Note: Outersense is a work-in-progress and is designed with future integration in mind (e.g., LiDAR or wearable eye trackers) to evolve into a comprehensive human interaction interface.
- Features
- Architecture
- Installation & Requirements
- Usage
- Calibration Process
- Future Roadmap
- Contributing
- License
- Contact
-
Advanced Iris & Eye Orientation Tracking: Uses detailed iris filling techniques to calculate an accurate center from multiple fine-grained landmarks, which enhances the determination of eye orientation.
-
Gaze Ray Computation: Integrates head pose, neck alignment, and refined eye data to compute a precise 3D gaze vector. Sophisticated ray calculations ensure an accurate projection of where the user is looking.
-
Distance & Orientation Estimation: Utilizes the interocular distance as a metric to compute the distance from the screen, and leverages quaternion smoothing (via SLERP) for robust head, neck, and eye orientation estimation.
-
Real-Time Mathematical Projections: Solves complex ray-plane intersections to project the computed gaze ray onto a 3D-modeled screen with preset tilt and dimensions.
-
Custom Calibration & Continuous Verification: Multiple calibration phases (including head alignment, “point anywhere” calibration, and eye pitch adjustments) provide continuous validation, ensuring ongoing accuracy.
-
Interactive 3D Visualization: Streams tracking data via UDP to a Matplotlib-based visualization module that renders a dynamic 3D view of head position, gaze direction, and intersection points on the virtual screen.
-
Future Integration: Designed with scalability in mind for future integration with LiDAR sensors and wearable eye-tracking devices (e.g., a smart monocle or glasses) to ultimately build a complete human interaction layer.

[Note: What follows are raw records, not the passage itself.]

Relaxed structures: WSTe

In WSTe, one Te atom in 12 (site 1 of 4) was replaced by P or As. All runs used one cell of 36 atoms, in which the atoms and the lattice relaxed.

WSTe (P3m1), relaxed in r2SCAN+D3(BJ) (VASP):
{"group": "P3m1", "cell": {"a": 3.342, "c": 26.563}, "sites": [["S", "1b", "1/3", "2/3", 0.3242], ["S", "1b", "1/3", "2/3", 0.4374], ["S", "1b", "1/3", "2/3", 0.8011], ["S", "1c", "2/3", "1/3", 0.6875], ["Te", "1b", "1/3", "2/3", 0.9279], ["Te", "1c", "2/3", "1/3", 0.0598], ["Te", "1c", "2/3", "1/3", 0.2014], ["Te", "1c", "2/3", "1/3", 0.5606], ["W", "1b", "1/3", "2/3", 0.1306], ["W", "1b", "1/3", "2/3", 0.6322], ["W", "1c", "2/3", "1/3", 0.3808], ["W", "1c", "2/3", "1/3", 0.8564]]}

P substituting for Te (site 1 of 4) in WSTe (P3m1), 1 in 12, relaxed in r2SCAN+D3(BJ) (VASP):
{"group": "P31m", "cell": {"a": 5.753, "c": 26.451}, "sites": [["P", "1a", 0, 0, 0.932], ["S", "1a", 0, 0, 0.3109], ["S", "2b", "1/3", "2/3", 0.3109], ["S", "3c", 0, 0.3332, 0.5627], ["S", "3c", 0, 0.3336, 0.677], ["S", "3c", 0, 0.3338, 0.198], ["Te", "1a", 0, 0, 0.4389], ["Te", "1a", 0, 0, 0.7984], ["Te", "2b", "1/3", "2/3", 0.4389], ["Te", "2b", "1/3", "2/3", 0.8019], ["Te", "2b", "1/3", "2/3", 0.9438], ["Te", "3c", 0, 0.3317, 0.07], ["W", "1a", 0, 0, 0.1427], ["W", "1a", 0, 0, 0.6199], ["W", "2b", "1/3", "2/3", 0.1423], ["W", "2b", "1/3", "2/3", 0.6198], ["W", "3c", 0, 0.3203, 0.873], ["W", "3c", 0, 0.3333, 0.3666]]}

P substituting for Te (site 1 of 4) in WSTe (P3m1), 1 in 12, relaxed in PBE+D3(BJ) (GPAW):
{"group": "P31m", "cell": {"a": 5.701, "c": 25.731}, "sites": [["P", "1a", 0, 0, 0.9358], ["S", "1a", 0, 0, 0.3092], ["S", "2b", "1/3", "2/3", 0.3092], ["S", "3c", 0, 0.3332, 0.5611], ["S", "3c", 0, 0.3336, 0.6799], ["S", "3c", 0, 0.3342, 0.1986], ["Te", "1a", 0, 0, 0.4422], ["Te", "1a", 0, 0, 0.7963], ["Te", "2b", "1/3", "2/3", 0.4422], ["Te", "2b", "1/3", "2/3", 0.7993], ["Te", "2b", "1/3", "2/3", 0.9469], ["Te", "3c", 0, 0.3306, 0.0655], ["W", "1a", 0, 0, 0.1413], ["W", "1a", 0, 0, 0.6205], ["W", "2b", "1/3", "2/3", 0.1407], ["W", "2b", "1/3", "2/3", 0.6204], ["W", "3c", 0, 0.3212, 0.8734], ["W", "3c", 0, 0.3333, 0.3672]]}

As substituting for Te (site 1 of 4) in WSTe (P3m1), 1 in 12, relaxed in r2SCAN+D3(BJ) (VASP):
{"group": "P31m", "cell": {"a": 5.756, "c": 26.501}, "sites": [["As", "1a", 0, 0, 0.9374], ["S", "1a", 0, 0, 0.3112], ["S", "2b", "1/3", "2/3", 0.3112], ["S", "3c", 0, 0.3333, 0.5625], ["S", "3c", 0, 0.3335, 0.6765], ["S", "3c", 0, 0.3336, 0.1984], ["Te", "1a", 0, 0, 0.4388], ["Te", "1a", 0, 0, 0.7985], ["Te", "2b", "1/3", "2/3", 0.4388], ["Te", "2b", "1/3", "2/3", 0.8008], ["Te", "2b", "1/3", "2/3", 0.9427], ["Te", "3c", 0, 0.3324, 0.0708], ["W", "1a", 0, 0, 0.1432], ["W", "1a", 0, 0, 0.6194], ["W", "2b", "1/3", "2/3", 0.143], ["W", "2b", "1/3", "2/3", 0.6194], ["W", "3c", 0, 0.3242, 0.8718], ["W", "3c", 0, 0.3333, 0.3668]]}

As substituting for Te (site 1 of 4) in WSTe (P3m1), 1 in 12, relaxed in PBE+D3(BJ) (GPAW):
{"group": "P31m", "cell": {"a": 5.705, "c": 25.791}, "sites": [["As", "1a", 0, 0, 0.9408], ["S", "1a", 0, 0, 0.3096], ["S", "2b", "1/3", "2/3", 0.3096], ["S", "3c", 0, 0.3333, 0.5608], ["S", "3c", 0, 0.3335, 0.6792], ["S", "3c", 0, 0.3338, 0.1992], ["Te", "1a", 0, 0, 0.4422], ["Te", "1a", 0, 0, 0.7961], ["Te", "2b", "1/3", "2/3", 0.4422], ["Te", "2b", "1/3", "2/3", 0.7981], ["Te", "2b", "1/3", "2/3", 0.9456], ["Te", "3c", 0, 0.3317, 0.0665], ["W", "1a", 0, 0, 0.1419], ["W", "1a", 0, 0, 0.62], ["W", "2b", "1/3", "2/3", 0.1415], ["W", "2b", "1/3", "2/3", 0.6199], ["W", "3c", 0, 0.3253, 0.872], ["W", "3c", 0, 0.3333, 0.3674]]}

Outersense is divided into two primary modules:
-
Video Capture & Preprocessing: Utilizes OpenCV to capture frames from a webcam. Frames are optionally mirrored and preprocessed for analysis.
-
Landmark Detection: Employs MediaPipe’s Face Mesh and Hands solutions to detect facial and hand landmarks in real time.
-
Distance Estimation: Calculates the distance from the camera to the user using the measured interocular distance and a known average eye distance constant.
-
Head & Eye Orientation: Implements custom routines (with support from quaternion-based SLERP) to estimate head pose, neck alignment, and precise eye orientations based on gathered landmarks.
-
Gaze Ray & Projection Computation: Computes a 3D gaze vector by integrating head, neck, and eye data, then projects this vector onto a modeled screen by solving ray-plane intersection equations.
-
Data Transmission: Packages computed values (head position, gaze vector, screen dimensions, etc.) into a comma-separated string and streams them via UDP to the visualization module.
-
UDP Server: Listens on a designated port (e.g., 5555 on
127.0.0.1) to receive real-time tracking data. -
Matplotlib 3D Rendering: Uses Matplotlib’s
FuncAnimationfor rendering a dynamic 3D scene. The scene includes:- A 3D head model with accurately positioned eye markers.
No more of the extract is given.